*AIM OF THE EXERCISE*: From the records below, copy out exactly the lines from the one containing "Al -4.314 2.201 3.355" to the one containing "O -3.348 0.806 6.978", both included. Add nothing else.

*Dataset entries*:

########

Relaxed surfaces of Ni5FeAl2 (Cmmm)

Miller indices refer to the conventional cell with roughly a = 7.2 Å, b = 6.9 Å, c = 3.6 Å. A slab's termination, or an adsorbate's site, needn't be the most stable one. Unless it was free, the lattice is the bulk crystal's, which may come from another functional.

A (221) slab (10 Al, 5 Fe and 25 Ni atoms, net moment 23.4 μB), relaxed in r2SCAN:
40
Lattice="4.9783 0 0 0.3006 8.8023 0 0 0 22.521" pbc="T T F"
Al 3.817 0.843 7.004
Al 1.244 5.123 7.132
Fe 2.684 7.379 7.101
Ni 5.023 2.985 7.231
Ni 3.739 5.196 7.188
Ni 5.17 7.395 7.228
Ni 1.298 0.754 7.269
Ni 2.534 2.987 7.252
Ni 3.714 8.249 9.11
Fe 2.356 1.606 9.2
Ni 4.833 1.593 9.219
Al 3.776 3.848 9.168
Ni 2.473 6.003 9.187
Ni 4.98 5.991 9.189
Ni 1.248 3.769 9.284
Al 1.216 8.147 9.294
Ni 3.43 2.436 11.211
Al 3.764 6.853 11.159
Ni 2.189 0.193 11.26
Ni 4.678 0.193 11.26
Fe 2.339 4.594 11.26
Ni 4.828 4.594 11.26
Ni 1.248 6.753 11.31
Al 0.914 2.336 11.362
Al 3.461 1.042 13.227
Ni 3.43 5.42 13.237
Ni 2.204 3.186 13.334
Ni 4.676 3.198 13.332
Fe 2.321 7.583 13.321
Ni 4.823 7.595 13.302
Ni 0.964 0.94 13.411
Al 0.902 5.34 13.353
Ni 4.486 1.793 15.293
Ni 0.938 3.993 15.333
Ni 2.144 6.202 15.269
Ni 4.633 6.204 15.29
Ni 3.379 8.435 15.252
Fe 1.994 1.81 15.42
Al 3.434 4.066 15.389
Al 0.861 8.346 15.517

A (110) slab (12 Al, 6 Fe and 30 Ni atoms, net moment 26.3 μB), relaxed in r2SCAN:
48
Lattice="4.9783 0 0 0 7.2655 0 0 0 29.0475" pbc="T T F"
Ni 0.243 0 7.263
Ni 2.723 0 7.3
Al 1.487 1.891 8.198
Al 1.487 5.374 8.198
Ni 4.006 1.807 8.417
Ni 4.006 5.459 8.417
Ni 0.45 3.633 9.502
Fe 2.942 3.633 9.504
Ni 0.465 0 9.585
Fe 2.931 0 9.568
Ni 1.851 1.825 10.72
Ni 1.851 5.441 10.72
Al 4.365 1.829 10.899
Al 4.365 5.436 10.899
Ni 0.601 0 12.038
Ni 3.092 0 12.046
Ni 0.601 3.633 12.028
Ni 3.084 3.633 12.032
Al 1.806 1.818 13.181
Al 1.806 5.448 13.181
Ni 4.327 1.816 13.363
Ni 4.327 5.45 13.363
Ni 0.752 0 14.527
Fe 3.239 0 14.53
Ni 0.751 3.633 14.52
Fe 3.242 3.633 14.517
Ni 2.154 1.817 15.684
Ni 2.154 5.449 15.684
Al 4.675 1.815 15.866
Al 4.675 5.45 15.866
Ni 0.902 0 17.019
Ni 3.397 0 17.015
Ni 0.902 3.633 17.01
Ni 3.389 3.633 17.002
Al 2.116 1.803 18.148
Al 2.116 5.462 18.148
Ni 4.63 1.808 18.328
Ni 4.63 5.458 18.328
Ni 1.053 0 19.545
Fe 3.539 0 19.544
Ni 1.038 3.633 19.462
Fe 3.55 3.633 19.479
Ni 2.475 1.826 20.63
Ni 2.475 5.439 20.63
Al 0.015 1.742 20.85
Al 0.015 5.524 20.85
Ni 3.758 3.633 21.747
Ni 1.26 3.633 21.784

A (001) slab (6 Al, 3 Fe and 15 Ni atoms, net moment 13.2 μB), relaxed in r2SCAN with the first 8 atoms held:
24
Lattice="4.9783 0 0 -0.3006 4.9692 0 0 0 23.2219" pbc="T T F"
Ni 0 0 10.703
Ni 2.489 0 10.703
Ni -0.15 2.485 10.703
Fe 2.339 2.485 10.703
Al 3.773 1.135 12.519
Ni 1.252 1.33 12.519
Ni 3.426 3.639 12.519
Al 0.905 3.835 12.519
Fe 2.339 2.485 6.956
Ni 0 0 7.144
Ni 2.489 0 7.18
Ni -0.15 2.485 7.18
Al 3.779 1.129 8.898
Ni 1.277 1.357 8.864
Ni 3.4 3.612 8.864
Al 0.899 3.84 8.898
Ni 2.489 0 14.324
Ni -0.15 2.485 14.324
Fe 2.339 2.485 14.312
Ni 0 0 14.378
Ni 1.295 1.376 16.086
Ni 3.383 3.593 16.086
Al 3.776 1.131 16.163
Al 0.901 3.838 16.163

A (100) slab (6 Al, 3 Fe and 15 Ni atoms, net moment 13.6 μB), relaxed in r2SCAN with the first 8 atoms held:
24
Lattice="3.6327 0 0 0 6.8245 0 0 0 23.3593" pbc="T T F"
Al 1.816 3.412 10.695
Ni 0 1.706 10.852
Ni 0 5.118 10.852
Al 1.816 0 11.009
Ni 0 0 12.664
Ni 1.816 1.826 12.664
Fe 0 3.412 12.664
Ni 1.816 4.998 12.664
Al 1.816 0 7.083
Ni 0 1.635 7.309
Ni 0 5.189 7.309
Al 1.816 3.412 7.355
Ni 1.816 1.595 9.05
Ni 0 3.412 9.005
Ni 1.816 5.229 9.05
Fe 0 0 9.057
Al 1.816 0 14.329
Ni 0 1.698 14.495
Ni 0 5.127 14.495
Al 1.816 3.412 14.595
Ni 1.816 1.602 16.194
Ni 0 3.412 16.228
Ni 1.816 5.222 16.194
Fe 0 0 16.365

########

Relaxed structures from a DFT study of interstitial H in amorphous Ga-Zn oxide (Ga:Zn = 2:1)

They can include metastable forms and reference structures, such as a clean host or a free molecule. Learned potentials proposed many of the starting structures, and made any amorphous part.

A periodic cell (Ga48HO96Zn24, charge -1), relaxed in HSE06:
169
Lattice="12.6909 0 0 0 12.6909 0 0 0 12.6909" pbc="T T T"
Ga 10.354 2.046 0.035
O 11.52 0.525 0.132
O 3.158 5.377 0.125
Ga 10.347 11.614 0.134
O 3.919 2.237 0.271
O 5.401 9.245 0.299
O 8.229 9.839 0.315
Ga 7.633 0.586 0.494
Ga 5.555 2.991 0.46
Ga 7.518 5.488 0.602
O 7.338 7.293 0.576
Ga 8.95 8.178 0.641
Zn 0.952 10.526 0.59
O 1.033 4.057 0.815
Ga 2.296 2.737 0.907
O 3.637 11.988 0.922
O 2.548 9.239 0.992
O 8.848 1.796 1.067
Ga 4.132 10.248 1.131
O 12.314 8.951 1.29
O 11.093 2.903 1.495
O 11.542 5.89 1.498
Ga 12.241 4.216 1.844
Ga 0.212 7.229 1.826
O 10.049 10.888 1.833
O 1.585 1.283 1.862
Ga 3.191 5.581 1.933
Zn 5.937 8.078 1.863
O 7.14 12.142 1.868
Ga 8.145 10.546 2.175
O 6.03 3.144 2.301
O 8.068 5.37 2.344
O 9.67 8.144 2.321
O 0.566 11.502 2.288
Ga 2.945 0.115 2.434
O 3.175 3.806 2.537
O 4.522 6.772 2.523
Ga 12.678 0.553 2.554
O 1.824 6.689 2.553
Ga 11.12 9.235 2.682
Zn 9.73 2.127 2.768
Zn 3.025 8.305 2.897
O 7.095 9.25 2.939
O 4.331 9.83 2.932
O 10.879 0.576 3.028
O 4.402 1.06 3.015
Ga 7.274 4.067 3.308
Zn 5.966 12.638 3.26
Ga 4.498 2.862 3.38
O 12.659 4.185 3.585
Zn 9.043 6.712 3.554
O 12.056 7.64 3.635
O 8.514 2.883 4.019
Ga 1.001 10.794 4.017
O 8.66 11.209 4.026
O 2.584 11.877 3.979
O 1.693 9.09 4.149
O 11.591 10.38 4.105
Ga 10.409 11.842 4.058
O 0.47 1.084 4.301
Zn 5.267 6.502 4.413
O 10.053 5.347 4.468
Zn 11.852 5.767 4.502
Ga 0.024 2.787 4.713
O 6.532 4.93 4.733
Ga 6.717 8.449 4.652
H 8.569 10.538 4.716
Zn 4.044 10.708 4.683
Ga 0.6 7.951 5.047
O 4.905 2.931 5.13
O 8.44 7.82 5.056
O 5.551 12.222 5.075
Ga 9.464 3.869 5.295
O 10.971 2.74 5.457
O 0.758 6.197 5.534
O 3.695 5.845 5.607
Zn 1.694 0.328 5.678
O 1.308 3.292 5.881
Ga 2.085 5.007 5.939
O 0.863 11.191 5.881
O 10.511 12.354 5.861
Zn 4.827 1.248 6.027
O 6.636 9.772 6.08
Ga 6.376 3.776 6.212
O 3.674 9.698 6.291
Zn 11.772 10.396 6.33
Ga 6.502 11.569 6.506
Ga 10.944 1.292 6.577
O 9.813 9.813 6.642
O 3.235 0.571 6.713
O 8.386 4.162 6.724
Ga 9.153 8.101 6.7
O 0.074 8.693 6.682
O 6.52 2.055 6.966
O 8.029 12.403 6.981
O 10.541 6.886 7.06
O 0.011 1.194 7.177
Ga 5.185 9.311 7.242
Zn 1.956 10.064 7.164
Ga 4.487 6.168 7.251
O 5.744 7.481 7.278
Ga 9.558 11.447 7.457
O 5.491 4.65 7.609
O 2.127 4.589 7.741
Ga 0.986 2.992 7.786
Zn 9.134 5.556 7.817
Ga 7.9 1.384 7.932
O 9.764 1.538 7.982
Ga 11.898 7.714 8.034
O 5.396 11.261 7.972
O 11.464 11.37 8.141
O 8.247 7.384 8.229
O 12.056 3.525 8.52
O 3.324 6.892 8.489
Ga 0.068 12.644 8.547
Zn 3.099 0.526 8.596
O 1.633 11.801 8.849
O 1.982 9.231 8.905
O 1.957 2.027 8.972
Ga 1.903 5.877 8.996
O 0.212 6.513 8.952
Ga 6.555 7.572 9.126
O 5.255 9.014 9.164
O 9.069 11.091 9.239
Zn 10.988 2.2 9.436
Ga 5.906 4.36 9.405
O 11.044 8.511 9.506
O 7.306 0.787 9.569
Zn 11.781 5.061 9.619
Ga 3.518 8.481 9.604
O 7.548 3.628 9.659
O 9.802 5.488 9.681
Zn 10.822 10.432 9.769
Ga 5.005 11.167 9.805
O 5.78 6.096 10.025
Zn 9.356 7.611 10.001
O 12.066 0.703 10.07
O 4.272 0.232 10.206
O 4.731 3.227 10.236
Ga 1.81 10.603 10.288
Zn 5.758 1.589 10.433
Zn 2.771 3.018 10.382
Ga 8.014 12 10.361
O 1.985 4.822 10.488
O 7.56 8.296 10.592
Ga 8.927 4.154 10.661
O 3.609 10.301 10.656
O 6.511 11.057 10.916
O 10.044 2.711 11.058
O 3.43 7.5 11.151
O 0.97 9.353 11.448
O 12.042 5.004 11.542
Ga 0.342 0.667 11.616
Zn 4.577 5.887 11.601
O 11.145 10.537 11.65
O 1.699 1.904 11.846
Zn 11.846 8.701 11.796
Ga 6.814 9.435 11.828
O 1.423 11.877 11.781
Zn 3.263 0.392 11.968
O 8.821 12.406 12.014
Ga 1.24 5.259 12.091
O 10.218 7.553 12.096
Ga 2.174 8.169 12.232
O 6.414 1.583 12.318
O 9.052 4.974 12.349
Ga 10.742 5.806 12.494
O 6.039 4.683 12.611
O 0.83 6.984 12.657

########

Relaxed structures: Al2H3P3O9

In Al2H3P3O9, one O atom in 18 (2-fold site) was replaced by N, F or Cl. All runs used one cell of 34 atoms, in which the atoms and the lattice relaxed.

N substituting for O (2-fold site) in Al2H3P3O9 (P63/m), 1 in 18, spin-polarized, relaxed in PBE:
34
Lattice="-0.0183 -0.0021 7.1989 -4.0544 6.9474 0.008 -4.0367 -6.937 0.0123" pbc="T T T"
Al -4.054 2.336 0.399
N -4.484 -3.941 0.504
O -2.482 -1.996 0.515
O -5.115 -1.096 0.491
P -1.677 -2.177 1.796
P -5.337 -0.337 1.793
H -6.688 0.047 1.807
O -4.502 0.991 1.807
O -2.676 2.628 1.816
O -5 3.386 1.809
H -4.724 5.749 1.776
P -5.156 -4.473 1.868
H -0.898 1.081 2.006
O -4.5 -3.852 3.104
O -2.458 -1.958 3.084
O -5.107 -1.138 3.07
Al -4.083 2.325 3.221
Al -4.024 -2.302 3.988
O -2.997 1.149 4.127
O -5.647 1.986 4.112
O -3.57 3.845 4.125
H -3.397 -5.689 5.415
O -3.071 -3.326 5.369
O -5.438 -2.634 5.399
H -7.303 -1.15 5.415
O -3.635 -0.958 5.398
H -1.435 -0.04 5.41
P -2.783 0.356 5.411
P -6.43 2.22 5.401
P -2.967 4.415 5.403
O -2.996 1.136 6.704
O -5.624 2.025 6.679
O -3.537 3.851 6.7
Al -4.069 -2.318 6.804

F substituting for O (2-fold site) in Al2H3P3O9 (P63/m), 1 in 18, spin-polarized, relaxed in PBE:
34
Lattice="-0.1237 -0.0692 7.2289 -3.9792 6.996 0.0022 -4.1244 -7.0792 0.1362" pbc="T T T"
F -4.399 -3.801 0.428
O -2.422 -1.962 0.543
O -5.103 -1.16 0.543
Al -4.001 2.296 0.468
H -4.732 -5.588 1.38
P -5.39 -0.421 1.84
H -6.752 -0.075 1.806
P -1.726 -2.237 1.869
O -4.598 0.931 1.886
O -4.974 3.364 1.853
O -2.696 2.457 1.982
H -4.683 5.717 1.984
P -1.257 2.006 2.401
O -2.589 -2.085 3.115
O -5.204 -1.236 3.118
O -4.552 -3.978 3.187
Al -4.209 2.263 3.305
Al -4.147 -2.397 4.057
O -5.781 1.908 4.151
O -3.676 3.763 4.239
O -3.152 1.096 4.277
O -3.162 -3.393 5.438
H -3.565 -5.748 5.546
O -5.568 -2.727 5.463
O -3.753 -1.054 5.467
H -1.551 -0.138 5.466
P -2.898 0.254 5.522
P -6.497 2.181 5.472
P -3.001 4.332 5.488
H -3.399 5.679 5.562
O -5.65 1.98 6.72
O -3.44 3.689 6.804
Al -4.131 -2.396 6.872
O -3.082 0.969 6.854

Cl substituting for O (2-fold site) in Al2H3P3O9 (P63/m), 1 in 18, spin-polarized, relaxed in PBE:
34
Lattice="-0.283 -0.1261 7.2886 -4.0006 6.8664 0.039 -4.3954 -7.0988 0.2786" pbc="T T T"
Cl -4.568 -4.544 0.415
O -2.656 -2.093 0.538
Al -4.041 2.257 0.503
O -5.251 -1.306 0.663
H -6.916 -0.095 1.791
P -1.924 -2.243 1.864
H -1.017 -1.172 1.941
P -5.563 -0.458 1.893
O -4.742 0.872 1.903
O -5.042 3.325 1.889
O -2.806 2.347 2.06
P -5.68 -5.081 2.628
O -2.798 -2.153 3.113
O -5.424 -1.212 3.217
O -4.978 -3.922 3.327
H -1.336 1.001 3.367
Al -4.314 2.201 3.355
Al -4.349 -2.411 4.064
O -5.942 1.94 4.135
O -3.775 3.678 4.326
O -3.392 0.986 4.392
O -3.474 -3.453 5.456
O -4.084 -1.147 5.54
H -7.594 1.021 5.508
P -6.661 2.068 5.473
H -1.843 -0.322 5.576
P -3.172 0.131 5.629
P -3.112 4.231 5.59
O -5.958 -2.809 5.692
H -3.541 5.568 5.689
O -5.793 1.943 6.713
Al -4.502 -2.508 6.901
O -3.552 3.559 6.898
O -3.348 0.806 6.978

########

*YOUR RESPONSE*:
Al -4.314 2.201 3.355
Al -4.349 -2.411 4.064
O -5.942 1.94 4.135
O -3.775 3.678 4.326
O -3.392 0.986 4.392
O -3.474 -3.453 5.456
O -4.084 -1.147 5.54
H -7.594 1.021 5.508
P -6.661 2.068 5.473
H -1.843 -0.322 5.576
P -3.172 0.131 5.629
P -3.112 4.231 5.59
O -5.958 -2.809 5.692
H -3.541 5.568 5.689
O -5.793 1.943 6.713
Al -4.502 -2.508 6.901
O -3.552 3.559 6.898
O -3.348 0.806 6.978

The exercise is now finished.